Demosthenes’ immediate response to Aeschines, in the speech “On the Crown” (18.149), denies any historicity to the First Sacred War. According to Demosthenes, the First Sacred War was used by Aeschines to exploit the naivety of the hieromnemones, who believed that the plain of Cirrha was holy.[64] There is no mention of the fate of the Phocians in the Third Sacred War.

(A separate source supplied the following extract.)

with water, against 7 measured on powders: 62% off on average (our mark is 25%), and 0 are too large in size; the changes between them are 92% off (mark 50%), and 14 of 17 go the right way. This missed our marks. A search with twice the effort, from another seed, found a lower form, by over 0.02 J/m², in 4 of 34 films with an ending or moved ions that keep their phase. The largest gain was 0.09 J/m², or 8% of their mean surface energy."], "members": [{"member": "n = 1", "r²SCAN+rVV10": 133.8, "r²SCAN": 114.3, "PBEsol": 100.2, "LDA": 111.3, "one-shot HSE06": 106.6}, {"member": "n = 2", "r²SCAN+rVV10": 73.3, "r²SCAN": 61.6, "PBEsol": 47.8, "LDA": 37.3, "one-shot HSE06": 64.6}, {"member": "n = 4", "r²SCAN+rVV10": -70.4, "r²SCAN": -64.7, "PBEsol": -74.5, "LDA": -134.1, "one-shot HSE06": -37.4}, {"member": "n = 5", "note": "Some of its molecules are on no cation, and its levels depend on how those are turned, so they aren't compared.", "r²SCAN+rVV10": -138.4, "r²SCAN": -125.8, "PBEsol": -148.0, "LDA": -235.8, "one-shot HSE06": -91.2}], "agreement": {"margin": 3.0, "all methods": {"on_each_member's_sign": {"agree": 4, "disagree": 0}, "on_each_pair's_order": {"agree": 6, "disagree": 0}}, "r²SCAN against r²SCAN+rVV10": {"on_each_member's_sign": {"agree": 4, "disagree": 0}, "on_each_pair's_order": {"agree": 6, "disagree": 0}, "mean_difference": -3.22, "mean_absolute_difference_as_percent_of_the_mean_size": 11.9, "mean_absolute_difference_in_changes_between_members_as_percent_of_their_mean_size": 11.8}, "PBEsol against r²SCAN+rVV10": {"on_each_member's_sign": {"agree": 4, "disagree": 0}, "on_each_pair's_order": {"agree": 6, "disagree": 0}, "mean_difference": -18.2, "mean_absolute_difference_as_percent_of_the_mean_size": 17.5, "mean_absolute_difference_in_changes_between_members_as_percent_of_their_mean_size": 10.9}, "LDA against r²SCAN+rVV10": {"on_each_member's_sign": {"agree": 4, "disagree": 0}, "on_each_pair's_order": {"agree": 6, "disagree": 0}, "mean_difference": -54.9, "mean_absolute_difference_as_percent_of_the_mean_size": 52.8, "mean_absolute_difference_in_changes_between_members_as_percent_of_their_mean_size": 26.3}, "one-shot HSE06 against r²SCAN+rVV10": {"on_each_member's_sign": {"agree": 4, "disagree": 0}, "on_each_pair's_order": {"agree": 6, "disagree": 0}, "mean_difference": 11.1, "mean_absolute_difference_as_percent_of_the_mean_size": 27.9, "mean_absolute_difference_in_changes_between_members_as_percent_of_their_mean_size": 27.6}}}, {"quantity": "the film's gap, in eV", "methods_and_checks": ["Single points, in VASP unless another code is named, on r²SCAN+rVV10 structures that the learned potential PET-MAD searched, at 0 K with static nuclei. One-shot HSE06 is HSE06's energy and levels on r²SCAN+rVV10's orbitals, without self-consistency. The crystals' ionisation energies in HSE06, one-shot or self-consistent, against 9 from photoemission on oxides and GaN: 7% off on average (our mark is 10%), and 3 are too large in size; the changes between them are 71% off (mark 50%), and 24 of 27 go the right way. This missed our marks. A search with twice the effort, from another seed, found a lower form, by over 0.02 J/m², in 4 of 34 films with an ending or moved ions that keep their phase. The largest gain was 0.09 J/m², or 8% of their mean surface energy. With hydrogen on the faces, the levels depend on which of several nearly tied arrangements is lowest. In 33 of our first 94 watered films with several forms, those within 0.1 eV of each other differed by over 0.5 eV in the vacuum's step, and by up to 1.9 eV, or 30% of an ionisation energy. One-shot gaps are wider than self-consistent ones by 10% in TiO2, 33% in CeO2, and within 5% of them in our other compounds that had both."], "members": [{"member": "n = 1", "r²SCAN+rVV10": 4.14, "one-shot HSE06": 5.0}, {"member": "n = 2", "r²SCAN+rVV10": 4.22, "one-shot HSE06": 5.13}, {"member": "n = 4", "r²SCAN+rVV10": 3.94, "one-shot HSE06": 4.81}, {"member": "n = 5", "note": "Some of its molecules are on no cation, and its levels depend on how those are turned, so they aren't compared."}], "agreement": {"margin": 0.05, "one-shot HSE06 against r²SCAN+rVV10": {"on_each_member's_sign": {"agree": 3, "disagree": 0}, "on_each_pair's_order": {"agree": 3, "disagree": 0}, "mean_difference": 0.88, "mean_absolute_difference_as_percent_of_the_mean_size": 21.5, "mean_absolute_difference_in_changes_between_members_as_percent_of_their_mean_size": 17.9}}}, {"quantity": "the crystal's ionisation energy through the film's faces, as their mean, in eV", "methods_and_checks": ["Single points, in VASP unless another code is named, on r²SCAN+rVV10 structures that the learned potential PET-MAD searched, at 0 K with static nuclei. One-shot HSE06 is HSE06's energy and levels on r²SCAN+rVV10's orbitals, without self-consistency. The crystals' ionisation energies in HSE06, one-shot or self-consistent, against 9 from photoemission on oxides and GaN: 7% off on average (our mark is 10%), and 3 are too large in size; the changes between them are 71% off (mark 50%), and 24 of 27 go the right way. This missed our marks. A search with twice the effort, from another seed, found a lower form, by over 0.02 J/m², in 4 of 34 films with an ending or moved ions that keep their phase. The largest gain was 0.09 J/m², or 8% of their mean surface energy. With hydrogen on the faces, the levels depend on which of several nearly tied arrangements is lowest. In 33 of our first 94 watered films with several forms, those within 0.1 eV of each other differed by over 0.5 eV in the vacuum's step, and by up to 1.9 eV, or 30% of an ionisation energy. One-shot gaps are wider than self-consistent ones by 10% in TiO2, 33% in CeO2, and within 5% of them in our other compounds that had both."], "members": [{"member": "n = 1", "r²SCAN+rVV10": 5.55, "one-shot HSE06": 6.33}, {"member": "n = 2", "r²SCAN+rVV10": 5.64, "one-shot HSE06": 6.42}, {"member": "n = 4", "r²SCAN+rVV10": 4.98, "one-shot HSE06": 5.76}, {"member": "n = 5", "note": "Some of its molecules are on no cation, and its levels depend on how those are turned, so they aren't compared."}], "agreement": {"margin": 0.05, "one-shot HSE06 against r²SCAN+rVV10": {"on_each_member's_sign": {"agree": 3, "disagree": 0}, "on_each_pair's_order": {"agree": 3, "disagree": 0}, "mean_difference": 0.78, "mean_absolute_difference_as_percent_of_the_mean_size": 14.5, "mean_absolute_difference_in_changes_between_members_as_percent_of_their_mean_size": 0.0}}}, {"quantity": "the energy of the change from the bare film, against free H2O at 0 K, in eV for each (H2O taken up)", "methods_and_checks": ["Single points, in VASP unless another code is named, on r²SCAN+rVV10 structures that the learned potential PET-MAD searched, at 0 K with static nuclei. One-shot HSE06 is HSE06's energy and levels on r²SCAN+rVV10's orbitals, without self-consistency. r²SCAN+rVV10's adsorption energies of water, with no vibrations, against 10 heats measured on oxides' powders: 39% off on average (our mark is 25%), and 10 are too large in size; the changes between them are 60% off (mark 50%), and 26 of 33 go the right way. This missed our marks. r²SCAN+rVV10's adsorption energies of water and ammonia, with no vibrations, against 6 from thermal desorption off single faces of TiO2 and MgO: 24% off on average (our mark is 25%), and 5 are too large in size; the changes between them are 40% off (mark 50%), and 6 of 6 go the right way. This met our marks. r²SCAN+rVV10's surface energies with water, against 7 measured on powders: 62% off on average (our mark is 25%), and 0 are too large in size; the changes between them are 92% off (mark 50%), and 14 of 17 go the right way. This missed our marks. A search with twice the effort, from another seed, found a lower form, by over 0.02 J/m², in 4 of 34 films with an ending or moved ions that keep their phase. The largest gain was 0.09 J/m², or 8% of their mean surface energy."], "members": [{"member": "n = 1", "r²SCAN+rVV10": -0.668, "r²SCAN": -0.572, "PBEsol": -0.587, "LDA": -0.832, "one-shot HSE06": -0.439}, {"member": "n = 2", "r²SCAN+rVV10": -0.818, "r²SCAN": -0.707, "PBEsol": -0.712, "LDA": -1.008, "one-shot HSE06": -0.556}, {"member": "n = 4", "r²SCAN+rVV10": -0.984, "r²SCAN": -0.859, "PBEsol": -0.845, "LDA": -1.189, "one-shot HSE06": -0.686}, {"member": "n = 5", "note": "Some of its molecules are on no cation, and its levels depend on how those are turned,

This may seem surprising, given that they had spoken of the unlawful and/or desperate Phocians more than once in speeches over the previous decades; especially in the case of Aeschines, who usually denigrated the Phocians and emphasised their unlawful behaviour. This deserves more attention: the picture portrayed by Aeschines triggered, in turn, a defense of the Phocians by Demosthenes, who represents them as desperate and victims of deceit (which in turn may have encouraged Aeschines to further emphasize the unlawful behaviour of the Phocians), as the following scheme makes clear (tab. 1):[65]

Tab. 1:

Insolence and desperation of the Phocians

356–346

Third Sacred War

346

Aischin. 2.117 and 138

The Phocians stole the temple treasures.

346

Aischin. 2.131

The Phocians steal.

346

Aischin. 2.131

The Phocians are too daring.

346

Aischin. 2.135.4

The leaders of the Phocians are τύραννοι.

346

Aischin. 2.140.7

The Phocians destroy temples and devastate land.

Aischin. 2.138.5

They act under the influence of a madness (μανία).

346

Demosth. or. 19.30; 19.56; 19.64

The unhappy Phocians are ruined by their own deeds, and offer a terrible but at the same time pitiful sight.

346

Demosth. or. 19.73 (cfr. Diod. 16.38.6)

The Phocians are ἀσεβεῖς (impious).

346

Demosth. or. 19.56; cfr. 19.58; 19.61; 19.63; 19.76; 19.125; 19.179; 19.317

They were deceived and were therefore defeated.

346

Demosth. or. 19.77–78; cfr. 19.43

They were victims of deceit (ἀπάτη).

346

Demosth. or. 19.128

They suffered a lot.

340–332

4th Sacred War

Aeschines and Demosthenes built contrasting images of the Phocians. According to Aeschines, the Phocians were guilty of hybris, victims of μανία and unlawful: Philip was εὐσεβής (pious) because he punished them; according to Demosthenes they were also somewhat ἀσεβεῖς, but this was because they were desperate, because Philip cheated them. Given that stories about the impious Cirrhaeans were already circulating in Athens and beyond (as proved by the works of Antipater, Speusippus and Callisthenes-Aristotle), one wonders why Aeschines, in opposing Demosthenes, did not exploit them with reference to the impious Phocians in the Third Sacred War. After all, he could have exploited the Cirrhaeans both with reference to the Third and to the Fourth Sacred Wars, since he explicitly put them on par (3.14). But he does not. Why?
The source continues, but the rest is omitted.